Problem: List every friend of Job whom the text about Beham and the Job engraving mentions by name.

Source extract:
___
Though influenced by Dürer, Beham is not specifically recorded as a pupil, and little is known of his earliest years and training in Nuremberg.
By 1525 he had his own workshop. That year, Beham, along with his brother and a fellow engraver Georg Pencz, was temporarily exiled from Nuremberg, still a Catholic city, when he was brought to trial for his Protestant beliefs. About 1531-32 Beham settled permanently in Frankfurt, perhaps chosen as his place of residence because of the important book fair held there annually.
Job
in conversation with his Friends
Paulie 17,
Bartsch 16, Hollstein 17 i/ii
70 x 103 mm
Original
engraving, 1547. The plate signed with the
monogram and dated.
A fine impression of
the first state, before the grass was added
to the broken archway.
Trimmed close, generally
just outside the borderline; the top left
corner clipped very slightly. One tiny surface
defect.
£1500
The
many ordeals suffered by Job as he was tested
by God, are listed fairly briefly in the
first two chapters of the Book of Job, while
the following 29 chapters are given over
to his philosophical discussions with his
friends Eliphaz, Bildad and Zophar, Job’s ‘comforters’.
___
Data extract:
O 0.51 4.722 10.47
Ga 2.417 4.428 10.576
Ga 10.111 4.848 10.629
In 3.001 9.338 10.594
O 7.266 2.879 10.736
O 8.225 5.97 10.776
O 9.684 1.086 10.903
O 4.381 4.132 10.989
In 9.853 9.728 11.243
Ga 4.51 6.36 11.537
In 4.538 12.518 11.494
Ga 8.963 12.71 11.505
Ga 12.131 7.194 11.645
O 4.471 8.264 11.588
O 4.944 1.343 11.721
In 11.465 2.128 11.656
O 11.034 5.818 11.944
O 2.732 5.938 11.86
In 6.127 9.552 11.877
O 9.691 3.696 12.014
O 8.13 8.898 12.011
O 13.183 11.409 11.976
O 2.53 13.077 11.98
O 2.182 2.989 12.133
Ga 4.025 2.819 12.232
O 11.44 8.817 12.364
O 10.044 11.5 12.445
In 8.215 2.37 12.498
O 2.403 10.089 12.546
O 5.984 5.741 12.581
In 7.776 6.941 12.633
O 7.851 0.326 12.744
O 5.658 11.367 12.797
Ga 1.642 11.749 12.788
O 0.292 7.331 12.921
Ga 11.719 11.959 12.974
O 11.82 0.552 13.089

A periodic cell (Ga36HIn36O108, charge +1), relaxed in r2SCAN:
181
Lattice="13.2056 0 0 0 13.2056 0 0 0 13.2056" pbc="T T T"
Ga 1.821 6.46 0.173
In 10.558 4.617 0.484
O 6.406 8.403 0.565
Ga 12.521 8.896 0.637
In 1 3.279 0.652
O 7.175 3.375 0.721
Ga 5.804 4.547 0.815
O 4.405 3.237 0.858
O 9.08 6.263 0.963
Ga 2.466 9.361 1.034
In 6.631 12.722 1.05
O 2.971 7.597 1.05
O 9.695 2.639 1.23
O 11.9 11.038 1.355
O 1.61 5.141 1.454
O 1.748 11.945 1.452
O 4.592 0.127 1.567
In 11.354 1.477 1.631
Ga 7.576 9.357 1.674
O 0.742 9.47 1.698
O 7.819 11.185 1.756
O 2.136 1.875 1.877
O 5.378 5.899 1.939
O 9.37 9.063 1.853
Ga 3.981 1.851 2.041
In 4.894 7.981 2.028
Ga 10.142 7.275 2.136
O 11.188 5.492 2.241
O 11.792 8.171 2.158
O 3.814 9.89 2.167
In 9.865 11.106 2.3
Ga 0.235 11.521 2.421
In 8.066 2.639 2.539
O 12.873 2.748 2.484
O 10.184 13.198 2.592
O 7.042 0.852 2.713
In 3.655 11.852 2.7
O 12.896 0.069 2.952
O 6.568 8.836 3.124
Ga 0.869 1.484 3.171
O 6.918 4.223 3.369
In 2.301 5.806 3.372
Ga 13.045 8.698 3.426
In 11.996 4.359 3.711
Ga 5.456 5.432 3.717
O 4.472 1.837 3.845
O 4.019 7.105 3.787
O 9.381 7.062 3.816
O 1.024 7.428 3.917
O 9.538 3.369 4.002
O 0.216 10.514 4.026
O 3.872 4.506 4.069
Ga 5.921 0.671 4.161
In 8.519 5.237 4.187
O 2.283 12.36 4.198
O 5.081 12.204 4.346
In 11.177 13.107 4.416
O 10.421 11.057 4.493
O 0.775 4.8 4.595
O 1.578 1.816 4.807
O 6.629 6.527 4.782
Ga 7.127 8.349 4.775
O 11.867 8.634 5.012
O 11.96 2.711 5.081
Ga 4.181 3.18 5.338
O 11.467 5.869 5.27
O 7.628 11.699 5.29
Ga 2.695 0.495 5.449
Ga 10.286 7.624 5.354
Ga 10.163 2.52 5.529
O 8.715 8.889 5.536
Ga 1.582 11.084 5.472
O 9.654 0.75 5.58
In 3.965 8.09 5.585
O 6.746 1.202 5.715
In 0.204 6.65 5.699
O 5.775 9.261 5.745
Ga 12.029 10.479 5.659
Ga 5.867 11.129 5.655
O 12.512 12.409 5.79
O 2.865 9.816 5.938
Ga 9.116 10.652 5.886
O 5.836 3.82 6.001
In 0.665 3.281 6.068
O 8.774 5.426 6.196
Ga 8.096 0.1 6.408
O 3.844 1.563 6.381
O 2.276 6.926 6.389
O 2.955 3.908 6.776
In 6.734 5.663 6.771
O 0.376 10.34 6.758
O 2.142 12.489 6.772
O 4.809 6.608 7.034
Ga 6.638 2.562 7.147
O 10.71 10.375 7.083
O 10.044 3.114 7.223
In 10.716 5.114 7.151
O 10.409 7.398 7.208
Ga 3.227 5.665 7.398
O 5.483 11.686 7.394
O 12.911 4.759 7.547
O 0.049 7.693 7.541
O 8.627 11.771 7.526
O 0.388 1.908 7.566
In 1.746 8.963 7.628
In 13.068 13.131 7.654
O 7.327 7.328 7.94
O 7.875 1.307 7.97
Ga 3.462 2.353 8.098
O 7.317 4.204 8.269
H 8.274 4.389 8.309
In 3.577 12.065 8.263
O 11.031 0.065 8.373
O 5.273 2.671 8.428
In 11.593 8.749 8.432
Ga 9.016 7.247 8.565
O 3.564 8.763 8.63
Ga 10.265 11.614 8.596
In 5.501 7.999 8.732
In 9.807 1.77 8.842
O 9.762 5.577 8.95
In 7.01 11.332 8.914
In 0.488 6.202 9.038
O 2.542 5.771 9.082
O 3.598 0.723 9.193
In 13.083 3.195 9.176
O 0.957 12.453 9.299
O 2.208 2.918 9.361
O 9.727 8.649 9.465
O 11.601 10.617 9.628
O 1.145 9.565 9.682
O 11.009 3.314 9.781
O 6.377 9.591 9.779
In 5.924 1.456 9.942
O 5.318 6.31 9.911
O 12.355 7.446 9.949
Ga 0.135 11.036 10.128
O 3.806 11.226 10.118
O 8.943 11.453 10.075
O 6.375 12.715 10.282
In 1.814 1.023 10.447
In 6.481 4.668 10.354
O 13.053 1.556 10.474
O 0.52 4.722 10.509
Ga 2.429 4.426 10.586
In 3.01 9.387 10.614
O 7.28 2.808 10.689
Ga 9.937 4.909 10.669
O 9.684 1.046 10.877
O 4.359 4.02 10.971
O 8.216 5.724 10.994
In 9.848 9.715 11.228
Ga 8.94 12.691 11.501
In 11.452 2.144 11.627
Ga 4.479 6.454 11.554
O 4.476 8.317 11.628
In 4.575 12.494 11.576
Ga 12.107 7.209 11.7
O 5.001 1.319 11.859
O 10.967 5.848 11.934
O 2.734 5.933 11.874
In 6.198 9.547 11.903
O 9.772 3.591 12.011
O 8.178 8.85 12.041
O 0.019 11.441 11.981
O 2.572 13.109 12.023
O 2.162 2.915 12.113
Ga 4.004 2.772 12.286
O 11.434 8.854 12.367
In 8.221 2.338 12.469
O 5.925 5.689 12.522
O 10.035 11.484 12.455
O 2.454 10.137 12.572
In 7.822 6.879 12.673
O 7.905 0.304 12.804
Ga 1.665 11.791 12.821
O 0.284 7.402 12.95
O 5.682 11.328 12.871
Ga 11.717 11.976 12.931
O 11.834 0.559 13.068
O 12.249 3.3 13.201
___
Output of the exercise: Eliphaz, Bildad, Zophar